Neither the President nor the Board has the authority to simply ignore those requests.

At present:

  • Homeowners have suggested specific items that must be on the agenda and ballot
  • Those suggestions have not been acknowledged or addressed
  • No agenda has been posted
  • No Board action approving an agenda has been disclosed

Without an agenda adopted by the Board (or mandated by the Member request), there is no legitimate meeting to notice.
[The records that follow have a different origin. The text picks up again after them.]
Ce2Hf3Th18TiO48 [Iba2], neutral Hf vacancy, Hf-rich | ML-r2SCAN | defect formation enthalpy ΔHf 15.11 eV
rhombohedral Mg3Ga2S6 [R3, rhombohedral] | ML-r²SCAN+rVV10 | predicted energy band gap 2.65 eV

According to ML-r²SCAN+rVV10, tetragonal SrO$_{2}$(001) with a cubic BeSe(110) overlayer has a shortest film–substrate distance of 2.23 angstrom. According to ML-r²SCAN+rVV10, hexagonal Li$_{3}$P(10$\bar{1}$0) with a cubic ThTe(110) overlayer has a shortest film–substrate distance of 2.69 angstrom. At the ML-r²SCAN+rVV10 level, rhombohedral Sr$_{3}$P$_{2}$O$_{8}$(01$\bar{1}$2) with an orthorhombic Ag$_{2}$BaSnS$_{4}$(100) overlayer, fit 2 shows a shortest film–substrate distance of 2.41 angstrom. According to ML-r²SCAN+rVV10, tetragonal HfGeO$_{4}$(001) with an orthorhombic Cu$_{2}$GeTe$_{3}$(101) overlayer has a shortest film–substrate distance of 2.10 angstrom. At the ML-r²SCAN+rVV10 level, orthorhombic Si$_{2}$N$_{2}$O(100) with a cubic Cu(111) overlayer shows a shortest film–substrate distance of 1.94 angstrom. According to ML-r²SCAN+rVV10, W(110) (Im$\bar{3}$m) with a monoclinic MgWO$_{4}$(110) overlayer has a shortest film–substrate distance of 2.01 angstrom. At the ML-r²SCAN+rVV10 level, rhombohedral NaScO$_{2}$(10$\bar{1}$4) with a cubic Ni(100) overlayer shows a shortest film–substrate distance of 2.04 angstrom. At the ML-r²SCAN+rVV10 level, Cmcm Sr3Sn2O7(100) on C2/c Y2MoO6(100) shows a shortest film–substrate distance of 2.20 angstrom. According to ML-r²SCAN+rVV10, Fm-3m Pt(111) on P4/mmm CoPt(101) has a shortest film–substrate distance of 2.61 angstrom. According to ML-r²SCAN+rVV10, tetragonal ScVO$_{4}$(100) with a rhombohedral ZrCl$_{2}$(0001) overlayer has a shortest film–substrate distance of 3.04 angstrom. According to ML-r²SCAN+rVV10, C2/m TaAs2(20-1) on R-3m MgAl2Se4(0001) has a shortest film–substrate distance of 3.43 angstrom. At the ML-r²SCAN+rVV10 level, SnSe(010) (Cmcm) with a tetragonal ZrO$_{2}$(100) overlayer shows a shortest film–substrate distance of 2.32 angstrom. According to ML-r²SCAN+rVV10, SiO$_{2}$(100) (P4$_{1}$2$_{1}$2) with a tetragonal MnIr(110) overlayer has a shortest film–substrate distance of 1.89 angstrom. At the ML-r²SCAN+rVV10 level, tetragonal HfO$_{2}$(100) with a cubic PrPt$_{2}$(100) overlayer, fit 2 shows a shortest film–substrate distance of 2.31 angstrom. According to ML-r²SCAN+rVV10, orthorhombic ZrGeTe$_{4}$(010) with a cubic NiMnSb(111) overlayer has a shortest film–substrate distance of 2.52 angstrom. According to ML-r²SCAN+rVV10, rhombohedral CaSnO$_{3}$(0001) with a monoclinic Ta$_{2}$O$_{5}$(100) overlayer has a shortest film–substrate distance of 2.15 angstrom. At the ML-r²SCAN+rVV10 level, cubic BaTe(100) with a cubic La$_{2}$Zr$_{2}$O$_{7}$(110) overlayer shows a shortest film–substrate distance of 2.57 angstrom. At the ML-r²SCAN+rVV10 level, tetragonal SrWO$_{4}$(101) with an orthorhombic LaYO$_{3}$(100) overlayer shows a shortest film–substrate distance of 2.33 angstrom. At the ML-r²SCAN+rVV10 level, orthorhombic GeSe(100) with a cubic InP(110) overlayer shows a shortest film–substrate distance of 2.56 angstrom. According to ML-r²SCAN+rVV10, Pnma ZrPtGe(100) on P21/c Ca3WO6(001) has a shortest film–substrate distance of 2.02 angstrom. At the ML-r²SCAN+rVV10 level, Fm-3m BaF2(111) on P3121 Se(10-10) shows a shortest film–substrate distance of 2.91 angstrom. At the ML-r²SCAN+rVV10 level, cubic Cr$_{3}$Si(110) with a tetragonal In(101) overlayer shows a shortest film–substrate distance of 2.68 angstrom. According to ML-r²SCAN+rVV10, cubic PbS(100) with a tetragonal Na$_{2}$HgO$_{2}$(001) overlayer has a shortest film–substrate distance of 2.59 angstrom. According to ML-r²SCAN+rVV10, rhombohedral La$_{2}$GeI$_{2}$(0001) with an orthorhombic YGe$_{3}$(010) overlayer has a shortest film–substrate distance of 3.13 angstrom.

crystal; space group; system; theory; remark; result
CdZn₄Te₄S; #44; oxygen-for-tellurium substitution; ML-DD-RSH-CAM; further charges may be stable; (−1/0) thermodynamic transition level above the valence band edge 1.98 eV
amorphous Si17In19Te64; -; -; ML-r2SCAN+rVV10; a learned potential made the glass; Young's modulus E 20.9 GPa
CaSc8In3Co6Cu; I4mm; -; ML-r2SCAN; -; formation enthalpy -0.34 eV/atom
MgCdGe₂O₆(010) surface; #15; from the bulk band edges; ML-HSE06; -; ionization potential (IP) 8.11 eV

Learned estimates of DFT results for materials that may not exist.

Formula & Theory & Remark & Result \\
\hline
Si0.96875Ge0.03125/Al0.25Ga0.75As0.5Sb0.5 on Ge(001) & ML-HSE06+SOC & this method failed a lab check & valence band offset (Si0.96875Ge0.03125 relative to Al0.25Ga0.75As0.5Sb0.5) -0.51 eV \\
InxAl1−xN (x = 0.1875)/AlxGa1−xN (x = 0.125), pseudomorphic on AlN(0001) & ML-HSE06+SOC & this method failed a lab check & valence band offset (In0.1875Al0.8125N relative to Al0.125Ga0.875N) -0.22 eV \\
InxGa1−xP (x = 0.875)/InxGa1−xAs (x = 0.3125), pseudomorphic on GaAs0.375Sb0.625(001) & ML-HSE06+SOC & this method failed a lab check & valence band offset (In0.875Ga0.125P relative to In0.3125Ga0.6875As) -0.45 eV \\
AlSb/In0.75Al0.0625Ga0.1875As0.375Sb0.625, pseudomorphic on Al0.8125Ga0.1875Sb(001) & ML-HSE06+SOC & this method failed a lab check & valence band offset (AlSb relative to In0.75Al0.0625Ga0.1875As0.375Sb0.625) -0.33 eV \\
InxGa1−xP (x = 0.125)/ZnSe, pseudomorphic on GaAs(001) & ML-HSE06+SOC & this method failed a lab check & valence band offset (In0.125Ga0.875P relative to ZnSe) 0.54 eV \\
In0.3125Al0.0625Ga0.625As0.6875Sb0.3125/InxAl1−xAs (x = 0.9375), pseudomorphic on InP(001) & ML-HSE06+SOC & this method failed a lab check & valence band offset (In0.3125Al0.0625Ga0.625As0.6875Sb0.3125 relative to In0.9375Al0.0625As) 0.22 eV \\
In0.25Al0.75As0.4375P0.5625/Al0.75Ga0.25As0.75Sb0.25 on InP(001) & ML-HSE06+SOC & this method failed a lab check & valence band offset (In0.25Al0.75As0.4375P0.5625 relative to Al0.75Ga0.25As0.75Sb0.25) -0.41 eV \\
MgS/GaAs1−xPx (x = 0.0625), pseudomorphic on GaP(001) & ML-HSE06+SOC & this method failed a lab check & valence band offset (MgS relative to GaAs0.9375P0.0625) -2.47 eV \\
ZnO/AlxGa1−xN (x = 0.3125), pseudomorphic on ZnO(10−10) & ML-HSE06+SOC & this method failed a lab check & valence band offset (ZnO relative to Al0.3125Ga0.6875N) 0.18 eV \\
In0.5Ga0.5As0.9375Sb0.0625/Hg0.1875Zn0.5625Cd0.25S0.4375Se0.4375Te0.125, pseudomorphic on In0.8125Al0.1875As(110) & ML-HSE06+SOC & this method failed a lab check & valence band offset (In0.5Ga0.5As0.9375Sb0.0625 relative to Hg0.1875Zn0.5625Cd0.25S0.4375Se0.4375Te0.125) 0.69 eV \\
MgxZn1−xO (x = 0.125)/Mg0.125Cd0.125Zn0.75O, pseudomorphic on Cd0.125Zn0.875O(10−10) & ML-HSE06+SOC & this method failed a lab check & valence band offset (Mg0.125Zn0.875O relative to Mg0.125Cd0.125Zn0.75O) -0.01 eV \\
In0.5625Al0.4375As/In0.8125Al0.1875P0.75Sb0.25 on GaSb(001) & ML-HSE06+SOC & this method failed a lab check & valence band offset (In0.5625Al0.4375As relative to In0.8125Al0.1875P0.75Sb0.25) -0.11 eV \\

Estimates, from a fitted model

# ML-estimated formation enthalpy per atom [eV/atom]; ML-estimated volume per atom [Å³]; ML-estimated Debye temperature θ_D [kelvin]
VGa -0.30 14.27 444
Ir2Al5 -0.77 14.96 421
TaNaCs2Cl6 -2.01 28.7 166
Sr3LaF9 -4.29 15.42 373
FeBrO -1.25 18.41 234
La2Hf1.47Ce0.53O7 -3.86 14.43 416
Nd0.1Eu0.9BS3O12 -2.04 12.88 353
Cs3NaW2O8 -2.34 20.5 200
H4Mo2S10Si -0.46 19.86 228
GdO13 -0.51 14.83 244
CeIn -0.58 29.7 179
IrPt3 0.06 14.75 271
In5KTe8 -0.51 35.8 143
Bi3Ca2 -0.73 31.7 161
Sn3Pr5 -0.79 31.2 211
molybdenum dibromide (MoBr2) -0.74 28.8 131
Cu2Sc6BaSe5S3 -1.70 20.9 311
Rb2O5 -0.81 19.68 186
Sm0.98La0.02CoO2.982 -2.61 10.63 479
RbTlSi3C4 0.00 15.32 402
Nb1.76Ru0.24 -0.12 17.38 328
titanium orthosilicate (TiSiO4) -3.20 10.76 727
Rh3Tl (#166) 0.02 15.41 224
Fe4ScSi -0.37 13.15 474
Ni9Pt2Ta -0.22 12.00 370
AgKS -0.79 24.4 224
Cu3Mn5 -0.01 13.51 387
AsPd -0.40 16.76 240
ytterbium difluoride (YbF2) -4.04 14.59 324
Sb2F5 -2.29 16.73 211
Sn0.75V0.25S1.043 -0.62 22.5 229
MoYAs3 -0.77 19.25 334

bilayer CoI2; ML-r2SCAN+rVV10 (remark: this method failed a lab check); work of separation: 0.217 J/m²
BL TaS4Br; ML-r2SCAN+rVV10 (remark: this method failed a lab check); work of separation: 0.254 J/m²
BL SiPSe; ML-r2SCAN+rVV10 (remark: this method failed a lab check); work of separation: 0.252 J/m²
bilayer Zn2In2S5; ML-r2SCAN+rVV10 (remark: this method failed a lab check); work of separation: 0.521 J/m²
BL VNi2Te3; ML-r2SCAN+rVV10 (remark: this method failed a lab check); work of separation: 0.357 J/m²
BL PdSeO3; ML-r2SCAN+rVV10 (remark: this method failed a lab check); work of separation: 0.408 J/m²
bilayer VAgAs2S6; ML-r2SCAN+rVV10 (remark: this method failed a lab check); work of separation: 0.288 J/m²
BL Ca(OH)2(H2O); ML-r2SCAN+rVV10 (remark: this method failed a lab check); work of separation: 0.580 J/m²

The Missing Piece: Board Action

Under Colorado nonprofit law, the Board can act in only two ways:

  1. At a Board meeting, properly noticed, or
  2. By Action Without a Meeting (AWAM), properly documented and posted

As of today:

  • No Board meeting has been announced
  • No AWAMs have been posted since 2023
  • Yet significant decisions appear to have been made

This strongly suggests that no collective Board action has occurred.

If decisions about:

  • holding a Special Members Meeting,
  • setting its agenda,
  • determining ballot items,
  • and controlling voting procedures

have been made without a Board meeting or AWAM, then those decisions are not Board decisions at all — they are individual decisions.

That is not how an HOA is supposed to function.


Why Silence Makes This Worse, Not Better

Emails pointing out these deficiencies have been sent to the official HOA email address, which the President has stated is shared by all Board members.

There has been no response.

Silence does not resolve ambiguity.
Silence preserves it.

And when silence follows specific, documented concerns about process, homeowners are entitled to draw reasonable conclusions about whether proper governance is occurring.


What Must Happen Next

To restore confidence and legitimacy before January 14, one of the following must occur:

  • A Board meeting must be noticed and held to approve:
    • the agenda,
    • ballot items,
    • voting procedures,
    • and meeting logistics; or
  • An AWAM must be properly executed and posted showing:
    • that the Board collectively made these decisions.

Until then, it is difficult to see how the January 14 meeting can be considered procedurally valid.


This Is Not About Motive — It Is About Structure

This article is not about accusing anyone of bad faith.
It is about how power is exercised in an HOA.

An HOA cannot operate as a unitary executive, no matter how convenient that may feel in the moment. Collective decision-making, transparency, and documented process are not optional — they are the foundation of homeowner governance.

Homeowners deserve to know:

  • who is making decisions,
  • how those decisions are made,
  • and how they can meaningfully participate.

Until that clarity exists, questions about legitimacy will continue.


This post will be updated as additional information is provided or posted by the Board.